When I was 9, I was given a set of slightly abridged classics for Christmas, and the same again when I was 10. My mother got them from a mail-order catalog. We weren’t a household that owned many books so it was a novelty to fill a whole shelf. There were plain cloth bindings and no pictures. (That’s just the way I like it; I make my own pictures, thanks.) That’s when I became enthralled by R. L. Stevenson, and failed to like Dickens, and met the Brontës. They were clever abridgments, too, as I came to realize when I read the full texts later. (Imagine, “Jane Eyre” without the embarrassing bits.)
No, we can't imagine it... and we don't want imagine it. (Furthermore, let us add that there is no such thing as a clever abridgment).

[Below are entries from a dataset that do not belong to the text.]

Relaxed crystal structures

BaV3S6 (P-31m), relaxed in r2SCAN:
{"group": "P-31m", "cell": {"a": 5.971, "c": 7.551}, "sites": [["Ba", "1a", 0, 0, 0], ["V", "1b", 0, 0, 0.5], ["V", "2d", "1/3", "2/3", 0.5], ["S", "6k", 0.3378, 0, 0.3185]]}

BaV3S6 (P-1), relaxed in r2SCAN:
{"group": "P-1", "cell": {"a": 5.849, "b": 6.051, "c": 7.64, "alpha": 98.7, "beta": 93.61, "gamma": 118.6}, "sites": [["Ba", "1a", 0, 0, 0], ["V", "1h", 0.5, 0.5, 0.5], ["V", "2i", 0.1955, 0.8327, 0.503], ["S", "2i", 0.1219, 0.4491, 0.316], ["S", "2i", 0.207, 0.2187, 0.6691], ["S", "2i", 0.4535, 0.1075, 0.3051]]}

BaCo4S4 (Cmmm), relaxed in r2SCAN:
{"group": "Cmmm", "cell": {"a": 5.121, "b": 13.768, "c": 5.128}, "sites": [["Ba", "2a", 0, 0, 0], ["Co", "8m", 0.25, 0.25, 0.251], ["S", "4i", 0, 0.3551, 0], ["S", "4j", 0, 0.1446, 0.5]]}

BaCo2S2 (I4/mmm), relaxed in r2SCAN:
{"group": "I4/mmm", "cell": {"a": 3.784, "c": 12.726}, "sites": [["Ba", "2a", 0, 0, 0], ["Co", "4d", 0, 0.5, 0.25], ["S", "4e", 0, 0, 0.3545]]}

BaNi4S4 (Cmmm), relaxed in r2SCAN:
{"group": "Cmmm", "cell": {"a": 5.167, "b": 13.212, "c": 5.171}, "sites": [["Ba", "2a", 0, 0, 0], ["Ni", "8m", 0.25, 0.25, 0.2518], ["S", "4i", 0, 0.3509, 0], ["S", "4j", 0, 0.1473, 0.5]]}

BaNi2S3 (Cmcm), relaxed in r2SCAN:
{"group": "Cmcm", "cell": {"a": 8.547, "b": 10.7, "c": 5.354}, "sites": [["Ba", "4c", 0.5, 0.1788, 0.25], ["Ni", "8e", 0.3422, 0.5, 0], ["S", "4c", 0.5, 0.5985, 0.25], ["S", "8g", 0.2088, 0.3765, 0.25]]}

BaVS3 (Cc), relaxed in r2SCAN:
{"group": "Cc", "cell": {"a": 6.882, "b": 11.819, "c": 5.922, "beta": 99.84}, "sites": [["Ba", "4a", 0, 0.1703, 0], ["V", "4a", 0.0161, 0.457, 0.6855], ["S", "4a", 0.0171, 0.2975, 0.5146], ["S", "4a", 0.2461, 0.4381, 0.0302], ["S", "4a", 0.2834, 0.0593, 0.4337]]}

Relaxed crystal structures

AlV3O6 (R-3), relaxed in r2SCAN:
{"group": "R-3", "cell": {"a": 8.488, "c": 9.489}, "sites": [["V", "18f", 0.0461, 0.2687, 0.196], ["Al", "3a", 0, 0, 0], ["Al", "3b", 0, 0, 0.5], ["O", "18f", 0.0288, 0.1871, 0.8801], ["O", "18f", 0.0266, 0.2069, 0.399]]}

AlCr3O6 (R-3), relaxed in r2SCAN:
{"group": "R-3", "cell": {"a": 8.257, "c": 9.789}, "sites": [["Cr", "18f", 0.0475, 0.2682, 0.2035], ["Al", "3a", 0, 0, 0], ["Al", "3b", 0, 0, 0.5], ["O", "18f", 0.027, 0.1895, 0.8808], ["O", "18f", 0.0249, 0.2033, 0.3965]]}

AlTi3O6 (R-3), relaxed in r2SCAN:
{"group": "R-3", "cell": {"a": 8.442, "c": 10.015}, "sites": [["Ti", "18f", 0.0464, 0.2713, 0.2077], ["Al", "3a", 0, 0, 0], ["Al", "3b", 0, 0, 0.5], ["O", "18f", 0.021, 0.1852, 0.883], ["O", "18f", 0.0248, 0.2001, 0.3981]]}
Relaxed structures: Fe6Co

Films of Fe6Co with (11-20) faces were cut to different thicknesses. Each has the bulk's composition, and bare surfaces. Indices refer to the conventional cell of the ordered crystal (R-3). On the cubic axes of the simpler crystal in which Fe and Co aren't told apart, (11-20) is of the type {321}. The in-plane lattice was held at the bulk's, and all atoms relaxed.

The (11-20) surface of Fe6Co (R-3), 5.2 Å film, spin-polarized, relaxed in PBEsol:
7
Lattice="2.4218 0 0 -0.8073 6.0391 0 0 0 17.4797" pbc="T T F"
Fe 0.116 2.585 6.566
Fe 1.652 4.737 7.253
Fe 1.566 0.841 7.964
Co 0.807 3.02 8.74
Fe 0.048 5.198 9.515
Fe -0.037 1.302 10.227
Fe 1.498 3.454 10.914

The (11-20) surface of Fe6Co (R-3), 10.5 Å film, spin-polarized, relaxed in PBEsol:
14
Lattice="2.4218 0 0 -0.8073 6.0391 0 0 0 22.7097" pbc="T T F"
Fe 0.117 2.582 6.59
Fe 1.639 4.742 7.227
Fe 1.555 0.836 7.95
Co 0.827 3.018 8.744
Fe -0.009 5.175 9.467
Fe -0.006 1.298 10.228
Fe 1.623 3.456 10.993
Fe 0.799 5.603 11.717
Fe 0.813 1.722 12.482
Fe 0.009 3.883 13.243
Co 2.402 0.002 13.966
Fe 1.674 2.183 14.759
Fe 0.783 4.317 15.483
Fe 0.69 0.438 16.12

The (11-20) surface of Fe6Co (R-3), 15.7 Å film, spin-polarized, relaxed in PBEsol:
21
Lattice="2.4218 0 0 -0.8073 6.0391 0 0 0 27.9396" pbc="T T F"
Fe 0.124 2.58 6.597
Fe 1.649 4.741 7.238
Fe 1.563 0.834 7.957
Co 0.832 3.018 8.747
Fe -0.005 5.174 9.473
Fe -0.005 1.297 10.228
Fe 1.628 3.457 10.992
Fe 0.811 5.606 11.729
Fe 0.807 1.721 12.472
Fe 0.001 3.881 13.225
Co 0 0 13.97
Fe 1.613 2.158 14.714
Fe 0.807 4.318 15.468
Fe 0.804 0.433 16.211
Fe -0.013 2.583 16.947
Fe 1.619 4.743 17.711
Fe 1.619 0.865 18.467
Co 0.782 3.022 19.193
Fe 0.052 5.205 19.983
Fe -0.035 1.298 20.702
Fe 1.491 3.459 21.342
Relaxed structures: GaSb

A uniaxial stress strained GaSb along [001]. Positive strain is tensile. The atoms and the rest of the lattice relaxed, so that the only stress is the imposed one.

GaSb (F-43m), -1.6% uniaxial strain along [001], relaxed in PBEsol (GPAW):
{"group": "I-4m2", "cell": {"a": 4.344, "c": 6.014}, "sites": [["Ga", "2a", 0, 0, 0], ["Sb", "2d", 0, 0.5, 0.75]]}

GaSb (F-43m), -0.8% uniaxial strain along [001], relaxed in PBEsol (GPAW):
{"group": "I-4m2", "cell": {"a": 4.333, "c": 6.063}, "sites": [["Ga", "2a", 0, 0, 0], ["Sb", "2d", 0, 0.5, 0.75]]}

GaSb (F-43m), +0.8% uniaxial strain along [001], relaxed in PBEsol (GPAW):
{"group": "I-4m2", "cell": {"a": 4.311, "c": 6.16}, "sites": [["Ga", "2a", 0, 0, 0], ["Sb", "2c", 0, 0.5, 0.25]]}

GaSb (F-43m), +1.6% uniaxial strain along [001], relaxed in PBEsol (GPAW):
{"group": "I-4m2", "cell": {"a": 4.302, "c": 6.209}, "sites": [["Ga", "2a", 0, 0, 0], ["Sb", "2c", 0, 0.5, 0.25]]}

GaSb (F-43m), +1.6% uniaxial strain along [001], other dimensions held, relaxed in PBEsol (GPAW):
{"group": "I-4m2", "cell": {"a": 4.321, "c": 6.209}, "sites": [["Ga", "2a", 0, 0, 0], ["Sb", "2c", 0, 0.5, 0.25]]}

Relaxed structures: Pm-3m LaCd(110) on Pmc21 ScAlN2(110) [wurtzite (10-10)]

3 cells of LaCd(110) on 2 of ScAlN2(110), with [1-11] along [1-10]; the film is strained by +3.2% and +0.3% in the plane and −1.7% along its normal. The learned potential PET-MAD placed the film on the substrate, for up to three pairs of terminations. DFT then relaxed up to 6 Å on each side of the interface, with the rest of the substrate held and the rest of the film rigid, and the same atoms of each slab alone.

The strained slab of Pm-3m LaCd(110) alone (15 Cd and 15 La atoms), relaxed in r2SCAN+rVV10:
30
Lattice="0 6.7844 0 -9.8678 0 0 0 0 24" pbc="T T F"
La -4.592 0.156 6.631
La -7.881 2.418 6.631
La -1.303 4.679 6.631
Cd -1.304 1.287 6.681
Cd -4.593 3.548 6.681
Cd -7.882 5.81 6.681
Cd -6.238 1.285 9.233
Cd -9.527 3.547 9.233
Cd -2.948 5.808 9.233
La -9.527 0.156 9.304
La -2.948 2.417 9.304
La -6.237 4.678 9.304
La -4.594 0.154 11.996
Cd -1.305 1.285 11.996
La -7.884 2.415 11.996
Cd -4.594 3.546 11.996
La -1.305 4.677 11.996
Cd -7.884 5.808 11.996
La -9.522 0.152 14.643
La -2.944 2.414 14.643
La -6.233 4.675 14.643
Cd -6.235 1.289 14.792
Cd -9.524 3.55 14.792
Cd -2.946 5.812 14.792
Cd -1.299 1.286 17.276
Cd -4.588 3.548 17.276
Cd -7.877 5.809 17.276
La -4.591 0.156 17.387
La -7.881 2.417 17.387
La -1.302 4.679 17.387

Relaxed crystal structures

FeCoAl2 (P4/mmm), relaxed in r2SCAN:
{"group": "P4/mmm", "cell": {"a": 2.781, "c": 6.177}, "sites": [["Fe", "1a", 0, 0, 0], ["Co", "1b", 0, 0, 0.5], ["Al", "2h", 0.5, 0.5, 0.2642]]}

FeCoAl2 (P4/mmm), relaxed in PBEsol:
{"group": "P4/mmm", "cell": {"a": 2.83, "c": 5.675}, "sites": [["Fe", "1a", 0, 0, 0], ["Co", "1b", 0, 0, 0.5], ["Al", "2h", 0.5, 0.5, 0.249]]}

Fe3CoAl4 (I4/mmm), relaxed in r2SCAN:
{"group": "I4/mmm", "cell": {"a": 5.511, "c": 6.454}, "sites": [["Co", "2a", 0, 0, 0], ["Fe", "2b", 0, 0, 0.5], ["Fe", "4c", 0, 0.5, 0], ["Al", "8f", 0.25, 0.25, 0.25]]}

Co2Al (Pnma), relaxed in r2SCAN:
{"group": "Pnma", "cell": {"a": 5.05, "b": 3.713, "c": 7.557}, "sites": [["Co", "4c", 0.0951, 0.25, 0.2453], ["Co", "4c", 0.1399, 0.25, 0.5776], ["Al", "4c", 0.6488, 0.25, 0.5921]]}

Co2Al (Pnma), no spin, relaxed in r2SCAN:
{"group": "Pnma", "cell": {"a": 4.847, "b": 3.796, "c": 7.15}, "sites": [["Co", "4c", 0.0531, 0.25, 0.2389], ["Co", "4c", 0.1618, 0.25, 0.5664], ["Al", "4c", 0.6708, 0.25, 0.598]]}

Fe3CoAl4 (P4/mmm), relaxed in r2SCAN:
{"group": "P4/mmm", "cell": {"a": 5.501, "c": 3.241}, "sites": [["Co", "1a", 0, 0, 0], ["Fe", "1c", 0.5, 0.5, 0], ["Fe", "2f", 0, 0.5, 0], ["Al", "4k", 0.25, 0.25, 0.5]]}

Fe3CoAl4 (P1), relaxed in r2SCAN:
{"group": "P1", "cell": {"a": 4.174, "b": 4.828, "c": 5.039, "alpha": 97.68, "beta": 92.32, "gamma": 91.19}, "sites": [["Fe", "1a", 0, 0, 0], ["Fe", "1a", 0.0132, 0.459, 0.2545], ["Fe", "1a", 0.4973, 0.7179, 0.6006], ["Co", "1a", 0.499, 0.1834, 0.8468], ["Al", "1a", 0.0027, 0.9447, 0.4917], ["Al", "1a", 0.5078, 0.232, 0.3551], ["Al", "1a", 0.5085, 0.6918, 0.0935], ["Al", "1a", 0.9957, 0.4805, 0.7599]]}

Fe3CoAl4 (R3), no spin, relaxed in r2SCAN:
{"group": "R3", "cell": {"a": 6.47, "c": 7.883}, "sites": [["Fe", "9b", 0.0221, 0.7657, 0], ["Co", "3a", 0, 0, 0.5239], ["Al", "3a", 0, 0, 0.2309], ["Al", "9b", 0.1022, 0.3947, 0.4298]]}

Fe5Co2Al7 (C2/m), relaxed in r2SCAN:
{"group": "C2/m", "cell": {"a": 7.513, "b": 3.895, "c": 12.398, "beta": 109.74}, "sites": [["Fe", "2a", 0, 0, 0], ["Fe", "4i", 0.7101, 0, 0.1433], ["Co", "4i", 0.4267, 0, 0.2862], ["Fe", "4i", 0.1429, 0, 0.4284], ["Al", "4i", 0.3546, 0, 0.0733], ["Al", "4i", 0.0676, 0, 0.2165], ["Al", "4i", 0.7859, 0, 0.3557], ["Al", "2d", 0, 0.5, 0.5]]}

Fe5Co2Al7 (Cmmm), relaxed in r2SCAN:
{"group": "Cmmm", "cell": {"a": 3.897, "b": 27.257, "c": 3.219}, "sites": [["Fe", "2a", 0, 0, 0], ["Co", "4i", 0, 0.1429, 0], ["Fe", "4i", 0, 0.2863, 0], ["Fe", "4i", 0, 0.4281, 0], ["Al", "4j", 0, 0.0721, 0.5], ["Al", "4j", 0, 0.214, 0.5], ["Al", "4j", 0, 0.3571, 0.5], ["Al", "2c", 0.5, 0, 0.5]]}

Fe5Co2Al7 (P4/mmm), relaxed in r2SCAN:
{"group": "P4/mmm", "cell": {"a": 2.761, "c": 22.438}, "sites": [["Fe", "1a", 0, 0, 0], ["Fe", "2g", 0, 0, 0.1481], ["Fe", "2g", 0, 0, 0.296], ["Co", "2g", 0, 0, 0.4348], ["Al", "2h", 0.5, 0.5, 0.0741], ["Al", "2h", 0.5, 0.5, 0.2221], ["Al", "2h", 0.5, 0.5, 0.3693], ["Al", "1d", 0.5, 0.5, 0.5]]}

Fe5Co2Al7 (C2/m), relaxed in r2SCAN:
{"group": "C2/m", "cell": {"a": 16.461, "b": 4.166, "c": 5.035, "beta": 92.75}, "sites": [["Fe", "2a", 0, 0, 0], ["Fe", "4i", 0.5659, 0, 0.3682], ["Co", "4i", 0.1442, 0, 0.7039], ["Fe", "4i", 0.7226, 0, 0.0802], ["Al", "2c", 0, 0, 0.5], ["Al", "4i", 0.5728, 0, 0.8675], ["Al", "4i", 0.1382, 0, 0.2014], ["Al", "4i", 0.7069, 0, 0.5777]]}

Relaxed structures: BaMnPtO6

One point defect at a time was put into BaMnPtO6: Pt-on-Mn antisite; Ba vacancy. The perfect cell has 54 atoms. Its lattice was held, and the atoms relaxed.

A neutral Pt-on-Mn antisite in BaMnPtO6 (P312), 54-atom cell, spin-polarized, relaxed in r2SCAN:
{"group": "R32", "cell": {"a": 8.868, "c": 34.27}, "sites": [["Ba", "18f", 0.0033, 0.6745, 0.4172], ["Mn", "3b", 0, 0, 0.5], ["Mn", "6c", 0, 0, 0.167], ["Mn", "6c", 0, 0, 0.3351], ["O", "18f", 0.0675, 0.1961, 0.6337], ["O", "18f", 0.0727, 0.1974, 0.4688], ["O", "18f", 0.0751, 0.199, 0.8019], ["O", "18f", 0.0765, 0.1985, 0.136], ["O", "18f", 0.0822, 0.1967, 0.3035], ["O", "18f", 0.0858, 0.2136, 0.9685], ["Pt", "3a", 0, 0, 0], ["Pt", "9d", 0, 0.3408, 0], ["Pt", "9e", 0, 0.3338, 0.5]]}

A neutral Pt-on-Mn antisite in BaMnPtO6 (P312), 54-atom cell, spin-polarized, relaxed in PBEsol:
{"group": "R32", "cell": {"a": 8.871, "c": 33.444}, "sites": [["Ba", "18f", 0.0032, 0.6742, 0.9174], ["Mn", "3a", 0, 0, 0], ["Mn", "6c", 0, 0, 0.1647], ["Mn", "6c", 0, 0, 0.333], ["O", "18f", 0.0641, 0.1928, 0.1331], ["O", "18f", 0.0712, 0.1944, 0.9685], ["O", "18f", 0.0733, 0.1958, 0.3015], ["O", "18f", 0.0748, 0.1955, 0.6356], ["O", "18f", 0.0797, 0.1932, 0.8033], ["O", "18f", 0.0872, 0.2135, 0.4679], ["Pt", "3b", 0, 0, 0.5], ["Pt", "9d", 0, 0.3338, 0], ["Pt", "9e", 0, 0.3404, 0.5]]}

A neutral Pt-on-Mn antisite in BaMnPtO6 (P312), 54-atom cell, spin-polarized, relaxed in r2SCAN+rVV10:
{"group": "R32", "cell": {"a": 8.845, "c": 33.985}, "sites": [["Ba", "18f", 0.0034, 0.6746, 0.9172], ["Mn", "3a", 0, 0, 0], ["Mn", "6c", 0, 0, 0.1647], ["Mn", "6c", 0, 0, 0.333], ["O", "18f", 0.0667, 0.196, 0.1333], ["O", "18f", 0.0726, 0.1972, 0.9685], ["O", "18f", 0.0749, 0.1988, 0.3016], ["O", "18f", 0.0764, 0.1984, 0.6357], ["O", "18f", 0.0826, 0.1964, 0.8033], ["O", "18f", 0.0861, 0.2138, 0.4682], ["Pt", "3b", 0, 0, 0.5], ["Pt", "9d", 0, 0.3338, 0], ["Pt", "9e", 0, 0.341, 0.5]]}

A neutral Ba vacancy in BaMnPtO6 (P312), 54-atom cell, spin-polarized, relaxed in r2SCAN:
{"group": "R32", "cell": {"a": 8.868, "c": 34.27}, "sites": [["Ba", "3b", 0, 0, 0.5], ["Ba", "6c", 0, 0, 0.1669], ["Ba", "6c", 0, 0, 0.3335], ["Mn", "18f", 0, 0.3324, 0.9165], ["O", "18f", 0.073, 0.532, 0.885], ["O", "18f", 0.075, 0.5315, 0.5517], ["O", "18f", 0.0751, 0.5318, 0.7201], ["O", "18f", 0.0754, 0.5319, 0.2185], ["O", "18f", 0.077, 0.5329, 0.0527], ["O", "18f", 0.0823, 0.5359, 0.3872], ["Pt", "18f", 0.0004, 0.6677, 0.0837]]}

A neutral Ba vacancy in BaMnPtO6 (P312), 54-atom cell, spin-polarized, relaxed in PBEsol:
{"group": "R32", "cell": {"a": 8.871, "c": 33.444}, "sites": [["Ba", "3b", 0, 0, 0.5], ["Ba", "6c", 0, 0, 0.1669], ["Ba", "6c", 0, 0, 0.3336], ["Mn", "18f", 0.0007, 0.3287, 0.0831], ["O", "18f", 0.0702, 0.5261, 0.8844], ["O", "18f", 0.0706, 0.526, 0.7201], ["O", "18f", 0.0722, 0.528, 0.5514], ["O", "18f", 0.0726, 0.5291, 0.218], ["O", "18f", 0.0741, 0.5278, 0.0523], ["O", "18f", 0.0797, 0.5332, 0.3867], ["Pt", "18f", 0, 0.6642, 0.9162]]}

A neutral Ba vacancy in BaMnPtO6 (P312), 54-atom cell, spin-polarized, relaxed in r2SCAN+rVV10:
{"group": "R32", "cell": {"a": 8.845, "c": 33.985}, "sites": [["Ba", "3b", 0, 0, 0.5], ["Ba", "6c", 0, 0, 0.1669], ["Ba", "6c", 0, 0, 0.3335], ["Mn", "18f", 0.0001, 0.3324, 0.9166], ["O", "18f", 0.0727, 0.5317, 0.8849], ["O", "18f", 0.0748, 0.5314, 0.5515], ["O", "18f", 0.0753, 0.5318, 0.2184], ["O", "18f", 0.076, 0.5321, 0.7197], ["O", "18f", 0.0767, 0.5327, 0.0523], ["O", "18f", 0.0822, 0.5358, 0.3868], ["Pt", "18f", 0.0004, 0.6678, 0.0835]]}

Financial Chronicle talks about one time wonder books:
However, there are some authors whose single great success becomes their only one. Usually, it is death that arrests their forward movement, as was the case with Margaret Mitchell, Pulitzer prize-winning author of Gone with the Wind, Emily Brontë with her classic Wuthering Heights and Anna Sewell who wrote Black Beauty at 51 and died of hepatitis shortly thereafter.  (Zehra Naqvi)
USA Today's Happy Ever After interviews the author Mary Costello:
Writers like the Brontës and Elizabeth Gaskell wove endless attractive variations on the manly theme, and the best thing is, these heroes translate brilliantly to TV and film. Who hasn't drooled over modern-day Darcys, Colonel Brandons, Rochesters or Heathcliffs? (Joyce Lamb)
The Times, The Guardian or BBC News report the death of the actor Aubrey Woods who was Joseph in Wuthering Heights 1970; Inside Life reviews the Wild & Wanton edition of Wuthering Heights; Amanda White shares some more of her Haworth paintings; Ayushee's, Espirit con destino likes Ralph Fiennes in Wuthering Heights 1992.